Given a sequnce $y_i\in H$ ($H$ is Hilbert space over $\mathbb{C}$) which satisfies $$ ||\sum\beta_i y_i||<A $$ where $A$ is real constant and the latter inequality is true for any sequence of scalars $\{\beta_i\}$, $0\leq|\beta_i|\leq1$ which are zero except (maybe) finite number of indices.
I need to show that $\sum y_i$ converges in norm.
I tried to show that $\sum ||y_i|| < \infty$ (and than it is enough) however I can only show that $\sum ||y_i||^2 < \infty$:
The latter follows from the fact that for any finite number of elements $x_i\in H$ there are scalars $c_i$, |c_i|=1 such that $||\sum c_i x_i||^2\geq \sum ||x_i||^2$
how can I proceed from here?
thank you
Suppose $\sum y_i$ is not Cauchy.
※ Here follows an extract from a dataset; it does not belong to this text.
Machine-learning estimates, not calculations

At the ML-estimated HSE06 level, N on O's site next to Si on O's site in monoclinic HfO2 shows a charge-conserving binding energy for N_O(+1) + Si_O(+6) → N_O–Si_O(+7) of 0.84 eV. At the estimated HSE06 level, F on O's site next to Zn on La's site in hexagonal La2O3 (space group P-3m1) shows a binding energy (positive if they attract) (between neutral defects) of 4.61 eV. At the ML-r2SCAN level, Sb atom at an interstitial site with charge +5 in wurtzite AlN shows a rate-limiting migration barrier of 3.24 eV. At the ML-predicted HSE06 level, the Cu_i-O_i pair in alpha-quartz SiO2 (space group P3221) (remark: shallow levels aren't counted) shows a +1/0 level below the conduction band minimum of 4.93 eV. At the ML-estimated HSE06 level, the Fe_Al-Mn_Al pair in α-Al2O3 shows a pair binding energy (Fe_Al(0) + Mn_Al(0) → Fe_Al–Mn_Al(0)) of 0.34 eV. At the surrogate HSE06 level, aluminum substituting for gallium paired with strontium in place of one gallium atom in zinc-blende GaAs (space group F-43m) shows a reaction energy gain for Al_Ga(0) + Sr_Ga(+1) → Al_Ga–Sr_Ga(+1) of 0.12 eV. According to surrogate HSE06, a complex of a Na atom occupying a Ga site and Si in place of one N atom in wurtzite GaN (space group P63mc) (remark: shallow levels aren't counted) has a +1/-1 charge-state transition energy above the VBM of 1.87 eV. According to estimated HSE06, an As_Te substitution next to an extra, interstitial Ni atom in zinc-blende ZnTe has a Fermi-level-dependent binding energy at the conduction band's bottom of 0.33 eV.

That means there exists an $\epsilon$ such that for any $N \in \mathbb N$, there exists $m,n > N$ such that $\|\sum_{i=m}^n y_i\| \ge \epsilon$. So there exists a sequence of numbers $m_1 \le n_1 < m_2 \le n_2 < m_3 \le n_3 < \dots$ such that $\|\sum_{i=m_k}^{n_k} y_i\| \ge \epsilon$.
However the argument you gave can be modified to show that $$ \sum_{k=1}^\infty \left\|\sum_{i=m_k}^{n_k} y_i\right\|^2 < \infty ,$$ and this is a contradiction.